__The task__. According to the forum thread below about Druid direct memory, what will the first improvement that the reply's writer hopes to open a PR with autosize?

__Excerpt provided__.

Accessing MaxDirectMemorySize Requirements Before Running

Hello all!

I’m writing some scripts to automatically configure a Druid cluster based on the hardware that each node is being run on, and I’m struggling to create a formula for the purposes of allocating Direct Memory to MiddleManager, Historical and Broker. I’ve seen the formula relating MDMS to sizeBytes, numMergeBuffers and numThreads, but occasionally I seem to get this wrong. Druid is obviously calculating its requirements at some point, so I wondered if there was a way to prod Druid for this requirement before start-up, rather than having to calculate it, render the jvm.config and runtime.properties fields and hope for the best?

Many thanks,

Ryan

Hi Ryan,

Tuning Druid is pretty tricky, and an area that we are actively focusing on making as hands off as possible, but we haven’t reached that point yet. I hope to open a PR with the first improvement to make this a bit easier to manage very soon, which will autosize the processing buffers based on the amount of direct memory that is allocated to the jvm, and we have some ideas for follow-ups to improve things like middle manager task sizing as well. But for now, I’ll try to offer some pointers.

The check that Historicals and Brokers use for ensuring they have enough direct memory is calculated by the formula,

druid.processing.buffer.sizeBytes * (druid.processing.numMergeBuffers + druid.processing.numThreads + 1)

__Exercise data__.
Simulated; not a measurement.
{"formula": "HfVGa", "space_group": "I4/mmm", "property": "orbital make-up of the electronic states", "method": {"name": "r²SCAN, with Löwdin's projections of the states", "program": "our DFT code", "known_error": "In our tests on 61 crystals, our DFT code and VASP agreed within 0.05 eV on a centre and 1 point on a share nine times in ten, but another choice of orbitals often changes a share by 10 to 60% of itself, and typically moves a centre by 0.1 eV, or by 0.3 for an early metal's d and 0.7 for a metal's p."}, "notes": ["Our DFT code projects the states on free atoms' orbitals, made orthogonal by Löwdin's method, and our own script averages over energy, so counts and shares are approximate.", "A shell's centre is the mean energy of the middle 80% of its filled states, over all its element's atoms, and its marks are the means around their 10% and 90% points. Its count includes its share of the bonds, so a formally empty shell has one too.", "Energies are from the Fermi level, and states are counted down to −17 eV. A shell may have gaps between its marks, so its centre is a mean and needn't be a level. Weight in a distant band can pull a mark far out, and the centre too.", "Densities of states are of both spins, and are converged to about 5%, except beside narrow peaks and in dips. Those at the Fermi level are averaged over about 0.1 eV, so beside a steep edge they take in its tail.", "The rest of the states lies in shells that aren't named, such as most elements' outer s, or in no orbital, as between the atoms. Most metals' empty p shells aren't projected on, so their neighbours' counts and shares take in part of that weight.", "These states are calculated without spin–orbit coupling, which would split Hf 5d."], "caution": "The crystal's structure or ground state is in some doubt; see the notes after the results.", "structure": {"cell": {"a": 3.756, "c": 14.516}, "sites": [["Hf", "4e", 0, 0, 0.1766], ["V", "4c", 0, 0.5, 0], ["Ga", "4e", 0, 0, 0.3705]], "relaxed_in": "r²SCAN", "starting_structure": "a calculated one, made by putting other elements into a structure from the Materials Project or the Crystallography Open Database and relaxing it with the learned potential PET-OMat"}, "values": {"filled_shells": {"Hf 5d": {"electrons_per_atom": 3.0, "centre_eV": -1.71, "lower_mark_eV": -5.4, "upper_mark_eV": -0.3}, "V 3d": {"electrons_per_atom": 3.9, "centre_eV": -1.57, "lower_mark_eV": -3.5, "upper_mark_eV": -0.5}, "Ga 4s": {"electrons_per_atom": 1.1, "centre_eV": -6.88, "lower_mark_eV": -8.3, "upper_mark_eV": -3.8}, "Ga 4p": {"electrons_per_atom": 2.6, "centre_eV": -2.4, "lower_mark_eV": -5.0, "upper_mark_eV": -0.9}}, "states_at_the_fermi_level_per_eV_per_atom": 0.42, "mean_states_per_eV_per_atom_in_ranges_from_the_fermi_level": {"−1.5 to 0 eV": 0.98, "−0.3 to 0 eV": 0.58, "0 to 0.3 eV": 0.43, "0 to 1.5 eV": 0.67}, "shares_at_the_fermi_level_percent": {"Hf 5d": 52, "V 3d": 33, "Ga 4p": 10, "Ga 4s": 1, "the rest": 4}, "states_at_the_fermi_level_per_eV_per_atom_of_its_element": {"Hf 5d": 0.65, "V 3d": 0.41, "Ga 4s": 0.007, "Ga 4p": 0.13}}, "ground_state": {"method": "r²SCAN", "program": "our DFT code", "energy_above_hull_meV_per_atom": 17, "magnetic_order": "antiferromagnetic"}, "notes_on_the_results": {"notes": ["Within 1.5 eV of the Fermi level the density of states, per eV and atom and averaged over about 0.1 eV, is highest (1.70) at the lower end of that range. Within 1.5 eV of the Fermi level it is lowest (0.42) at the Fermi level.", "The remaining notes are on the crystal's structure and ground state.", "Only some starts reach its moments, and DFT often gives such a metal moments that the real one lacks, so this one's may not be real.", "In its magnetic order, a distortion strains the crystal by up to 0.6%, which is averaged out in the structure that is given."]}, "run_times": {"this_property": ["Our DFT code, r²SCAN single point with density of states (12 atoms, 7×7×7 k-mesh, 2,028-point k-mesh for the density of states, spin-polarised): 74 s on 16 vCPUs (AMD EPYC)."]}}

__Answer space__. The processing buffers, based on the amount of direct memory that is allocated to the JVM.